WHAT YOU NEED TO DO. Among the entries below, find the lines that contain the string "moment". State only how many there are.

DATASET.

============================================================

We ran r²SCAN on a Sr2Cu3(010) slab in Cmcm, #63 and found that its adsorption energy of OH calculated with the r²SCAN functional is -1.79 eV, its energy of chlorine adsorption with the regularized-restored SCAN (r²SCAN) functional is -2.82 eV and its difference in adsorption energy (Cl minus OH) at the r2SCAN level is -1.027 eV. We ran r²SCAN on MoSi2-type Hf2Cu in I4/mmm (remark: −2.64 eV on another face) and found that its adsorption energy of OH calculated with the r²SCAN functional is -1.69 eV. We ran r²SCAN on the (111) surface of fluorite-type LuH2 in Fm-3m (slab: large) and found that its adsorption energy of OH calculated with the r²SCAN functional is -1.59 eV, its adsorption energy of OOH calculated with the r²SCAN functional is 2.38 eV and its r²SCAN relative adsorption energy ΔΔE_ads(OH − OOH) is -3.964 eV. When the (001) surface of Pd3AgBe2 in P4/mmm is calculated with r²SCAN, the adsorption energy of OH calculated with the r²SCAN functional is 0.15 eV, the adsorption energy of OOH calculated with the r²SCAN functional is 3.45 eV and the r²SCAN relative adsorption energy ΔΔE_ads(OH − OOH) is -3.3 eV. We ran r²SCAN on Hf4TaRu5 in P4/mmm, #123 (slab: large) and found that its adsorption energy of OH calculated with the r²SCAN functional is -2.201 eV. When a γ-Ni2Zn11(110) slab is calculated with r²SCAN, the adsorption energy of OH calculated with the r²SCAN functional is -0.49 eV, the energy of chlorine adsorption with the regularized-restored SCAN (r²SCAN) functional is -1.07 eV and the difference in adsorption energy (Cl minus OH) at the r2SCAN level is -0.587 eV. We ran r²SCAN on a CoRuO4(100) slab in Cmmm, #65 (slab: large) and found that its adsorption energy of OH calculated with the r²SCAN functional is 0.90 eV. We ran r²SCAN on a Zr2InN(10-10) slab in P63/mmc, #194 (slab: large) and found that its adsorption energy of OH calculated with the r²SCAN functional is -1.93 eV. We ran r²SCAN on a Pd4Cu3Sb(100) slab in Pmma, #51 and found that its adsorption energy of OH calculated with the r²SCAN functional is -0.22 eV, its adsorption energy of OOH calculated with the r²SCAN functional is 3.32 eV and its r²SCAN relative adsorption energy ΔΔE_ads(OH − OOH) is -3.547 eV. We ran r²SCAN on a La2Au5Ge3(120) slab in Ibam, #72 (slab: large) and found that its adsorption energy of OH calculated with the r²SCAN functional is -1.04 eV. When a PdAu(01-12) slab in R-3m, #166 is calculated with r²SCAN, the adsorption energy of OH calculated with the r²SCAN functional is 0.69 eV, the adsorption energy of OOH calculated with the r²SCAN functional is 3.93 eV and the r²SCAN relative adsorption energy ΔΔE_ads(OH − OOH) is -3.244 eV. We ran r²SCAN on a Ti2CrRh(110) slab in P4/mmm, #123 and found that its adsorption energy of OH calculated with the r²SCAN functional is -2.48 eV, its energy of chlorine adsorption with the regularized-restored SCAN (r²SCAN) functional is -2.71 eV and its difference in adsorption energy (Cl minus OH) at the r2SCAN level is -0.223 eV.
DFT results

Mn5O8 (C2/m)
functional: the learned potential PET-OMATPES
E(lowest other structure found) − E(crystal) from an ML potential at its own optimized geometries: 73 meV per atom

Pt2PaLu (Amm2)
functional: the learned potential PET-MAD
E(lowest other structure found) − E(crystal) from an ML potential at its own optimized geometries: -9 meV per atom

Ir3Zr5Hf (Fmmm)
functional: the learned potential PET-MAD
E(lowest other structure found) − E(crystal) from an ML potential at its own optimized geometries: 8 meV per atom

AuXeF7 (P1)
functional: the learned potential PET-MAD
E(lowest other structure found) − E(crystal) from an ML potential at its own optimized geometries: -1 meV per atom

α-NaAlO2 (R-3m)
functional: the learned potential PET-MAD
E(lowest other structure found) − E(crystal) from an ML potential at its own optimized geometries: -28 meV per atom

First-principles data

Calculations on NaYI4 [P2/c] with DFT (r2SCAN) yield a volume of 41.3 Å³ per atom.
With DFT (r2SCAN), we obtain for the (112) face of Ga₃Fe₅Ge₂ [Cmcm] a surface energy of 1.52 J/m².
With hybrid DFT (HSE06), we obtain for Ca2WO5 [P21/c] a calculated band gap of 4.37 eV.
Calculations on the (100) face of beta-MoAg₂O₄ with HSE06, as a correction to r2SCAN+rVV10 yield an ionisation energy by HSE06 of 6.97 eV and an electron affinity by HSE06 of 3.39 eV.
With DFT (r2SCAN), we obtain for Co₆TiGe₆ [P6/mmm] a volume of 12.6 Å³ per atom.
With r2SCAN+rVV10, we obtain for a neutral Cd vacancy in Cd5In2Se8 [I-4m2] a change of the net moment by a vacancy of 0.00 μB.
Calculations on Ba8Sr7RuO2(O2)15 [P1] with DFT (r2SCAN) yield a shear modulus of 27 GPa and a Young's modulus of 71 GPa.
Calculations on Sc16O15 [R-3m] with DFT (r2SCAN) yield a net magnetic moment of 0.00 μB per atom.
Calculations on AlNi₆W [P4/mmm] with DFT (r2SCAN) yield a bulk modulus of 231 GPa.
With DFT (r2SCAN), we obtain for Bi2InO4F [C2/m] a density of 9.08 g/cm³, an energy above competing phases of 51 meV/atom and a cohesive energy of 4.06 eV/atom.
Calculations on ThNI [P4/nmm] with r2SCAN+rVV10 yield a bulk modulus of 39 GPa.
With DFT (r2SCAN), we obtain for the (112̄0) face of SnHfCu₂ [P6₃/mmc] (remark: on (11−20), O next to Hf, H to Cu and Hf) a barrier to splitting adsorbed H2O in r2SCAN of 0.51 eV, an energy of H2O's fragments side by side in r2SCAN of -2.59 eV and a transition-state energy for splitting H2O in r2SCAN of -0.785 eV.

* HgNbTe2 (space group P-6m2): r2SCAN+rVV10 theoretical band gap 0.00 eV
* BaAg2O2 (space group P-3m1): HSE06 theoretical band gap 0.52 eV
Ba$_4$Te$_3$Se (space group No. 229); r2SCAN meta-GGA (remark: doubtful: the cell and its end members may not have kept one structure); excess enthalpy over a mechanical mixture of Pm$\bar{3}$m BaTe and Pm$\bar{3}$m BaSe: 24.79 meV/atom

DFT results

Crystal  Symmetry  Case  Theory  Remark  Result  lab value
Mg3P2  C2/m  -  HSE06  -  lattice parameter along the a axis 15.71 Å; lattice parameter b 3.987 Å; lattice constant c 9.672 Å; crystal density 2.256 g/cm^3; average nearest-neighbor distance 2.528 Å; conventional unit-cell parameter β 100.6 °  Mg3P2 (anti-Mn2O3 type, Ia-3): density = 2.06 g/cm³ (298 K)
monoclinic PdB2F8  C2/m, monoclinic  -  rev-vdW-DF2  doubtful  lattice parameter along the a axis 10.16 Å; lattice parameter b 6.086 Å  -
tetragonal CoAg2Cu2  I4/mmm, tetragonal  +1% biaxial strain in the (001) plane  PBEsol  -  lattice parameter along the a axis 2.752 Å; lattice constant c 17.61 Å; crystal density 10.00 g/cm^3; average nearest-neighbor distance 2.542 Å; shortest center-to-vertex distance in the Cu coordination polyhedron 2.446 Å; maximum first-shell bond length around copper 2.964 Å  -
stannite copper cadmium tin sulfide  -  -1% uniaxial strain along [110]  HSE06  -  lattice parameter along the a axis 5.589 Å; lattice constant c 10.99 Å; crystal density 4.708 g/cm^3; average nearest-neighbor distance 2.374 Å; shortest center-to-vertex distance in the Sn coordination polyhedron 2.413 Å; maximum first-shell bond length around tin 2.416 Å  unstrained Cu2CdSnS4 (stannite, I-42m): a = 5.586, c = 10.834 Å (300 K); unstrained Cu2CdSnS4 (tetragonal, I-42m): density = 4.75 g/cm³ (experimental)
monoclinic Lu2C2N4O  C2/c, monoclinic  -1.5% biaxial strain in the (001) plane  HSE06  -  lattice parameter along the a axis 12.46 Å; lattice parameter b 5.697 Å; lattice constant c 5.809 Å; crystal density 7.388 g/cm^3; average nearest-neighbor distance 1.562 Å; shortest center-to-vertex distance in the N coordination polyhedron 1.218 Å  -
B19 TiAu  -  at 10 GPa  PBEsol  -  lattice parameter along the a axis 4.536 Å; lattice parameter b 2.774 Å; lattice constant c 4.871 Å; crystal density 13.27 g/cm^3; average nearest-neighbor distance 2.749 Å; shortest center-to-vertex distance in the Ti coordination polyhedron 2.749 Å  TiAu (Pmma): a = 4.6, b = 2.93, c = 4.85 Å (powder, X-ray diffraction, on the paper's own axes)
cubic SrPtSn  P2_13, cubic  -  r2SCAN  -  lattice parameter along the a axis 6.992 Å; crystal density 7.802 g/cm^3; average nearest-neighbor distance 2.811 Å  -
orthorhombic S (sulfur)  Cmcm, orthorhombic  at 3 GPa  HSE06+D3  -  lattice parameter along the a axis 9.120 Å; lattice parameter b 4.939 Å; lattice constant c 3.759 Å; crystal density 2.515 g/cm^3; average nearest-neighbor distance 1.856 Å; shortest center-to-vertex distance in the S coordination polyhedron 1.856 Å  S (S8 molecular solid, Fddd) at ambient pressure: density = 2.07 g/cm³ (298 K)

When an O atom (in C6H19GaHfN3O2; bonded to H and Ga; accepting an H bond from O) of the adsorbed product of the step Ga-O-H* + Hf(NMe2)4 → Ga-O-Hf(NMe2)3* + HNMe2 (earlier: GaMe3 binds at O-H and loses Me as CH4, then H2O replaces the grafted group's Me with OH, releasing CH4 (twice)) on low-cristobalite SiO₂ (101) facet terminated by single silanols at 4.9/nm² (coverage = 0.61/nm2) is calculated with HSE06 ΔSCF on r2SCAN+rVV10 geometries (remark: its lab check passed, but had no case like this; the product may have lower forms), the O 1s core-electron binding energy (CEBE) from the adsorbate-free substrate's vacuum level on a scale anchored to one measured line is 537.92 eV and the ΔBE(O 1s) vs. the substrate peak is -0.03 eV. When a surface O atom (bonded to 2 Al, and to Al of the adsorbate; level with the adsorbate-free surface's top heavy atom) beside the adsorbed product of the step O-H* + AlMe2Cl → O-AlMeCl* + CH4 on hydroxylated (0001) surface of α-Al₂O₃ with a bridging OH density of 15.3 nm⁻² (coverage = 0.73/nm2) is calculated with r2SCAN ΔSCF on r2SCAN+rVV10 geometries (remark: its lab check passed, but had no case like this; the product may have lower forms), the O 1s core-electron binding energy (CEBE) from the adsorbate-free substrate's vacuum level on a scale anchored to one measured line is 534.01 eV, the ΔBE(O 1s) vs. the substrate peak is -0.23 eV, the O 1s initial-state shift vs. the substrate line is -0.61 eV and the final-state contribution to the O 1s core-level shift relative to the substrate peak is 0.38 eV. We ran PBEsol ΔSCF on r2SCAN+rVV10 geometries on an O atom (in Cl2HHfO; bonded to H and Hf, and to Hf of the surface) of the adsorbed product of the step O-HfCl3* + H2O → O-HfCl2(OH)* + HCl (earlier: HfCl4 binds at O-H and loses Cl as HCl) on hydroxylated (-111) surface of monoclinic HfO₂ with 2.3 terminal and 2.3 bridging OH groups per nm² (coverage = 0.76/nm2) (remark: its lab check passed, but had no case like this; the product may have lower forms) and found that its O 1s core-electron binding energy (CEBE) from the adsorbate-free substrate's vacuum level on a scale anchored to one measured line is 536.90 eV and its ΔBE(O 1s) vs. the substrate peak is 1.55 eV.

DFT results

1. La8Ge3Te4S (R-3m, no. 166): r²SCAN+rVV10 ⟨V_Bader⟩(La) 24.2 Å3, ⟨V_Bader⟩(Ge) 37.0 Å3, ⟨V_Bader⟩(Te) 42.7 Å3, ⟨V_Bader⟩(S) 31.6 Å3
2. C6H4F3N (P2_12_12_1, no. 19): r²SCAN+rVV10 ⟨V_Bader⟩(C) 9.3 Å3, ⟨V_Bader⟩(H) 4.9 Å3, ⟨V_Bader⟩(N) 15.9 Å3, ⟨V_Bader⟩(F) 15.7 Å3
3. Chevrel-phase TlMo6S8: r2SCAN meta-GGA ⟨V_Bader⟩(Tl) 26.8 Å3, ⟨V_Bader⟩(Mo) 13.3 Å3, ⟨V_Bader⟩(S) 23.4 Å3
4. GdMgCuAs2 (P3m1, no. 156): r2SCAN meta-GGA ⟨V_Bader⟩(Gd) 17.6 Å3, ⟨V_Bader⟩(Mg) 6.2 Å3, ⟨V_Bader⟩(Cu) 16.7 Å3, ⟨V_Bader⟩(As) 31.8 Å3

============================================================

RESULT OF THIS TASK. 2